Britain Still Won’t Accept Tradeoff at Heart of Brexit

If it wants free trade with the EU, it must abide by its rules.

Boris Johnson
British prime minister Boris Johnson chairs a cabinet meeting in London, England, September 30 (10 Downing Street/Andrew Parsons)

Britain is still trying to have its cake and eat it too.

  • It doesn’t want to lose access to the European market, but it doesn’t want to follow EU rules and regulations either.
  • It doesn’t want a border in Ulster, but it doesn’t want to keep Northern Ireland in closer regulatory alignment with the EU than the rest of the United Kingdom.
  • It doesn’t want a customs border in the Irish Sea, but it doesn’t want regulatory divergence between Northern Ireland and Great Britain.
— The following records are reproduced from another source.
{"compound": "In2PAs", "space_group": "P-4m2", "method": "PET-OMAD-S (machine-learned potential)", "elastic constant C44 [GPa]": 37.67, "Poisson's ratio (Hill average)": 0.296, "Vickers hardness (empirical estimate) [GPa]": 4.221, "longitudinal speed of sound in a polycrystal [km/s]": 4.304, "transverse speed of sound in a polycrystal [km/s]": 2.318, "elastic Debye temperature [K]": 257.5}
{"compound": "chalcopyrite ZnSnSb2", "method": "PET-OMAD-S (machine-learned potential)", "elastic constant C44 [GPa]": 27.33, "Poisson's ratio (Hill average)": 0.298, "longitudinal speed of sound in a polycrystal [km/s]": 3.520, "transverse speed of sound in a polycrystal [km/s]": 1.887, "elastic Debye temperature [K]": 199.8, "experiment": "longitudinal speed of sound 4.028 km/s (polycrystal, 295 K, ultrasonic pulse echo), transverse speed of sound 2.3 km/s (corrected for porosity, at room temperature, by ultrasonic pulse echo, on a sintered polycrystal of 85% density), Debye temperature 243 K (polycrystal, from elastic constants, from pulse-echo speeds of sound extrapolated to zero porosity)"}
{"compound": "In2AlAs3", "space_group": "P3m1", "method": "PET-OMAD-S (machine-learned potential)", "elastic constant C44 [GPa]": 23.77, "Poisson's ratio (Hill average)": 0.291, "Vickers hardness (empirical estimate) [GPa]": 4.179, "longitudinal speed of sound in a polycrystal [km/s]": 4.316, "transverse speed of sound in a polycrystal [km/s]": 2.341, "elastic Debye temperature [K]": 261.2}
{"compound": "RbO3I", "space_group": "R3m", "method": "GGA-PBEsol", "elastic constant C44 [GPa]": 18.59, "highest zone-centre vibration of the computed cell [cm⁻¹]": 758.3, "Poisson's ratio (Hill average)": 0.229, "longitudinal speed of sound in a polycrystal [km/s]": 3.273, "transverse speed of sound in a polycrystal [km/s]": 1.941, "elastic Debye temperature [K]": 244.9}
{"compound": "D022 TaNi3", "method": "PET-OMat-S (machine-learned potential)", "elastic constant C44 [GPa]": 121.7, "Poisson's ratio (Hill average)": 0.323, "longitudinal speed of sound in a polycrystal [km/s]": 5.353, "transverse speed of sound in a polycrystal [km/s]": 2.739, "elastic Debye temperature [K]": 395.6}
{"compound": "Si2GeSn", "space_group": "P-4m2", "method": "GGA-PBEsol", "elastic constant C44 [GPa]": 55.57, "Poisson's ratio (Hill average)": 0.231, "Vickers hardness (empirical estimate) [GPa]": 6.864, "longitudinal speed of sound in a polycrystal [km/s]": 5.515, "transverse speed of sound in a polycrystal [km/s]": 3.261, "elastic Debye temperature [K]": 372.7}
{"compound": "AgCuAl", "space_group": "F-43m", "method": "DFT-LDA", "elastic constant C44 [GPa]": 9.03, "Poisson's ratio (Hill average)": 0.455, "longitudinal speed of sound in a polycrystal [km/s]": 4.257, "transverse speed of sound in a polycrystal [km/s]": 1.227, "elastic Debye temperature [K]": 165.3}
{"compound": "B11 TiAg", "space_group": "P4/nmm", "method": "PET-OMAD-S (machine-learned potential)", "elastic constant C44 [GPa]": 59.89, "Poisson's ratio (Hill average)": 0.367, "longitudinal speed of sound in a polycrystal [km/s]": 4.439, "transverse speed of sound in a polycrystal [km/s]": 2.033, "elastic Debye temperature [K]": 267.8}
{"compound": "TaRhCoAl", "space_group": "P4mm", "method": "MACE-MPA-0 (machine-learned potential)", "elastic constant C44 [GPa]": 89.95, "Poisson's ratio (Hill average)": 0.328, "longitudinal speed of sound in a polycrystal [km/s]": 5.484, "transverse speed of sound in a polycrystal [km/s]": 2.774, "elastic Debye temperature [K]": 385.1}
{"compound": "CdHgSeTe", "space_group": "R3m", "method": "PET-OMAD-S (machine-learned potential)", "elastic constant C44 [GPa]": 9.53, "Poisson's ratio (Hill average)": 0.377, "longitudinal speed of sound in a polycrystal [km/s]": 2.979, "transverse speed of sound in a polycrystal [km/s]": 1.322, "elastic Debye temperature [K]": 140.9}
{"compound": "HfPdSi", "space_group": "F-43m", "method": "DFT-LDA", "elastic constant C44 [GPa]": 86.31, "Poisson's ratio (Hill average)": 0.324, "longitudinal speed of sound in a polycrystal [km/s]": 5.134, "transverse speed of sound in a polycrystal [km/s]": 2.619, "elastic Debye temperature [K]": 335.5}
{"compound": "zinc-blende ZnSe", "space_group": "F-43m", "method": "GGA-PBEsol", "elastic constant C44 [GPa]": 39.61, "Poisson's ratio (Hill average)": 0.309, "longitudinal speed of sound in a polycrystal [km/s]": 4.396, "transverse speed of sound in a polycrystal [km/s]": 2.312, "elastic Debye temperature [K]": 273.4, "experiment": "C44 44.1 GPa (cubic ZnS structure), Poisson's ratio 0.28 (polycrystal, CVD), longitudinal speed of sound 4.37 km/s, transverse speed of sound 2.46 km/s, Debye temperature 276 K (calorimetric, T→0 limit from published cryogenic heat capacities)"}
{"compound": "TiWMoNi", "space_group": "F-43m", "method": "GGA-PBEsol", "elastic constant C44 [GPa]": 99.85, "Drude plasma energy (mean over directions) [eV]": 4.738, "resistivity times mean free path, ρλ (mean over directions) [10⁻¹⁶ Ω m²]": 6.827, "Poisson's ratio (Hill average)": 0.353, "longitudinal speed of sound in a polycrystal [km/s]": 5.442, "transverse speed of sound in a polycrystal [km/s]": 2.594}
{"compound": "rocksalt ScSe", "space_group": "Fm-3m", "method": "r²SCAN", "elastic constant C44 [GPa]": 26.50, "Drude plasma energy (mean over directions) [eV]": 6.023, "resistivity times mean free path, ρλ (mean over directions) [10⁻¹⁶ Ω m²]": 9.532, "Poisson's ratio (Hill average)": 0.283, "longitudinal speed of sound in a polycrystal [km/s]": 5.414, "transverse speed of sound in a polycrystal [km/s]": 2.977}
{"compound": "TaVC2", "space_group": "P-3m1", "method": "MACE-MPA-0 (machine-learned potential)", "elastic constant C44 [GPa]": 169.7, "Poisson's ratio (Hill average)": 0.282, "longitudinal speed of sound in a polycrystal [km/s]": 7.363, "transverse speed of sound in a polycrystal [km/s]": 4.058, "elastic Debye temperature [K]": 613.7}
{"compound": "B2 RhGa", "space_group": "Pm-3m", "method": "GGA-PBEsol", "elastic constant C44 [GPa]": 80.92, "Poisson's ratio (Hill average)": 0.364, "longitudinal speed of sound in a polycrystal [km/s]": 5.275, "transverse speed of sound in a polycrystal [km/s]": 2.441, "elastic Debye temperature [K]": 344.4}
{"compound": "B2 WMo", "space_group": "Pm-3m", "method": "GGA-PBE", "elastic constant C44 [GPa]": 122.0, "Poisson's ratio (Hill average)": 0.294, "longitudinal speed of sound in a polycrystal [km/s]": 5.641, "transverse speed of sound in a polycrystal [km/s]": 3.047, "elastic Debye temperature [K]": 402.0}
{"compound": "ZrSiS", "space_group": "P4/nmm", "method": "GGA-PBEsol", "elastic constant C44 [GPa]": 90.07, "Poisson's ratio (Hill average)": 0.223, "longitudinal speed of sound in a polycrystal [km/s]": 7.287, "transverse speed of sound in a polycrystal [km/s]": 4.352, "elastic Debye temperature [K]": 562.3}
{"compound": "ScCuAs2", "space_group": "P4/nmm", "method": "PET-OMAD-S (machine-learned potential)", "elastic constant C44 [GPa]": 56.26, "Poisson's ratio (Hill average)": 0.269, "longitudinal speed of sound in a polycrystal [km/s]": 5.112, "transverse speed of sound in a polycrystal [km/s]": 2.872, "elastic Debye temperature [K]": 374.8}
{"compound": "SnSi2", "space_group": "P3m1", "method": "PET-OMAD-S (machine-learned potential)", "elastic constant C44 [GPa]": 28.59, "Poisson's ratio (Hill average)": 0.283, "Vickers hardness (empirical estimate) [GPa]": 4.969, "longitudinal speed of sound in a polycrystal [km/s]": 5.240, "transverse speed of sound in a polycrystal [km/s]": 2.884, "elastic Debye temperature [K]": 329.7}
{"compound": "HfMoCP", "space_group": "P3m1", "method": "PET-OMAD-S (machine-learned potential)", "elastic constant C44 [GPa]": 138.4, "Poisson's ratio (Hill average)": 0.264, "longitudinal speed of sound in a polycrystal [km/s]": 6.137, "transverse speed of sound in a polycrystal [km/s]": 3.474, "elastic Debye temperature [K]": 484.2}
{"compound": "Rh", "space_group": "Fm-3m", "system": "under 20 GPa", "method": "GGA-PBEsol", "elastic constant C44 [GPa]": 264.5, "Poisson's ratio (Hill average)": 0.271, "longitudinal speed of sound in a polycrystal [km/s]": 7.132, "transverse speed of sound in a polycrystal [km/s]": 3.995, "elastic Debye temperature [K]": 566.4, "experiment": "Rh (Fm-3m) at ambient pressure: C44 184 GPa (single crystal), longitudinal speed of sound 6190 m/s, transverse speed of sound 3470 m/s, or 3.47 km/s, Debye temperature 480 K (compiled low-temperature limit); Rh (fcc, Fm-3m) at ambient pressure: Poisson's ratio 0.26 (293 K)"}
{"compound": "half-Heusler TaFeSb", "space_group": "F-43m", "method": "TPSS", "elastic constant C44 [GPa]": 80.05, "Poisson's ratio (Hill average)": 0.284, "longitudinal speed of sound in a polycrystal [km/s]": 5.215, "transverse speed of sound in a polycrystal [km/s]": 2.864, "elastic Debye temperature [K]": 368.0}
{"compound": "geikielite (MgTiO3)", "space_group": "R-3", "method": "GGA-PBEsol", "elastic constant C44 [GPa]": 82.36, "Poisson's ratio (Hill average)": 0.281, "longitudinal speed of sound in a polycrystal [km/s]": 8.686, "transverse speed of sound in a polycrystal [km/s]": 4.795, "elastic Debye temperature [K]": 733.5, "experiment": "longitudinal speed of sound 8.38 km/s (ilmenite structure, polycrystal), transverse speed of sound 4.49 km/s (ilmenite structure, polycrystal), Debye temperature 687 K (from elastic constants, from the density and sound velocities measured by Liebermann)"}
{"compound": "delafossite YCuO2", "space_group": "R-3m", "method": "PET-OMAD-S (machine-learned potential)", "elastic constant C44 [GPa]": 36.25, "Poisson's ratio (Hill average)": 0.309}
{"compound": "MoZrTiN3", "space_group": "I4mm", "method": "SevenNet-0 (machine-learned potential)", "elastic constant C44 [GPa]": 31.30, "Poisson's ratio (Hill average)": 0.369, "longitudinal speed of sound in a polycrystal [km/s]": 6.787, "transverse speed of sound in a polycrystal [km/s]": 3.095, "elastic Debye temperature [K]": 470.8}
{"compound": "NaLaO2", "space_group": "R-3m", "method": "PET-OMAD-S (machine-learned potential)", "elastic constant C44 [GPa]": 53.44, "Poisson's ratio (Hill average)": 0.330, "longitudinal speed of sound in a polycrystal [km/s]": 7.294, "transverse speed of sound in a polycrystal [km/s]": 3.678, "elastic Debye temperature [K]": 495.1}
{"compound": "zincblende InP", "method": "GGA-PBEsol", "elastic constant C44 [GPa]": 43.30, "Poisson's ratio (Hill average)": 0.292, "Vickers hardness (empirical estimate) [GPa]": 4.876, "longitudinal speed of sound in a polycrystal [km/s]": 4.800, "transverse speed of sound in a polycrystal [km/s]": 2.599, "elastic Debye temperature [K]": 294.1, "experiment": "C44 45.6 GPa (298 K), Poisson's ratio 0.292 (isotropic average of measured elastic constants), microindentation hardness 430 kgf/mm² (zinc blende, 20 g load, PMT-3 microhardness tester), longitudinal speed of sound 5.13 km/s (zincblende, 300 K), transverse speed of sound 3.08 km/s, Debye temperature 321 K (zincblende, 300 K)"}
{"compound": "AlPS4", "space_group": "I-4", "method": "PET-OMat-S (machine-learned potential)", "elastic constant C44 [GPa]": 20.71, "Poisson's ratio (Hill average)": 0.234, "longitudinal speed of sound in a polycrystal [km/s]": 4.205, "transverse speed of sound in a polycrystal [km/s]": 2.478, "elastic Debye temperature [K]": 284.7}
{"compound": "InGaN2", "space_group": "I-42d", "method": "PET-OMAD-S (machine-learned potential)", "elastic constant C44 [GPa]": 102.7, "Poisson's ratio (Hill average)": 0.296, "Vickers hardness (empirical estimate) [GPa]": 10.90, "longitudinal speed of sound in a polycrystal [km/s]": 6.124, "transverse speed of sound in a polycrystal [km/s]": 3.298, "elastic Debye temperature [K]": 462.6}
{"compound": "L10 PtZn", "method": "PET-OMAD-S (machine-learned potential)", "elastic constant C44 [GPa]": 80.11, "Poisson's ratio (Hill average)": 0.340, "longitudinal speed of sound in a polycrystal [km/s]": 4.221, "transverse speed of sound in a polycrystal [km/s]": 2.080, "elastic Debye temperature [K]": 289.0}
{"compound": "AuIn2", "space_group": "Fm-3m", "method": "GGA-PBEsol", "elastic constant C44 [GPa]": 24.30, "Poisson's ratio (Hill average)": 0.359, "longitudinal speed of sound in a polycrystal [km/s]": 3.116, "transverse speed of sound in a polycrystal [km/s]": 1.461, "elastic Debye temperature [K]": 171.6, "experiment": "Debye temperature 187 K (CaF2 type, calorimetric, from 1.4-4.2 K heat capacity, low-temperature calorimetry)"}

And it still thinks it can spook the EU into relaxing its red lines by threatening to exit the transition period that ends on December 31 without a trade deal when the absence of a trade deal would hurt the UK far more than the EU.

Red lines

After the Brexit vote, I argued there were three possible outcomes:

  1. A “hard” Brexit under which Britain would default to WTO trade terms with the EU.
  2. A Norway-style relationship in which Britain would respect the bulk of EU laws and regulations, including the free movement of people, in exchange for relatively unimpeded trade, or free movement of capital, goods and services.
  3. EU capitulation, allowing the United Kingdom to continue to trade freely with the EU without paying into the EU budget or accepting free movement of people.

Theresa May, the former prime minister, ruled out the second — and in my view best — scenario when she decided in 2019 that the UK would leave both the European customs union and the single market in order to regain control over its borders, money and laws.

Her successor, Boris Johnson, still appears to be hoping for outcome #3.

The EU has almost seven times the population, and six-and-a-half times the economic output, of the UK. It isn’t impressed by British threats.

Nor is it willing to unwind the fundamental conditionality of the EU’s “four freedoms”. European leaders said as much before the 2016 referendum and they have maintained that line since.


Something between hard Brexit and a Norway-style deal may still be possible. To simplify: the closer Britain sticks to EU rules on everything from product standards to state aid, the more access it can have to the European market.

But that basic tradeoff, which is obvious to everyone in Europe, somehow eludes the British, or at least those who support Brexit.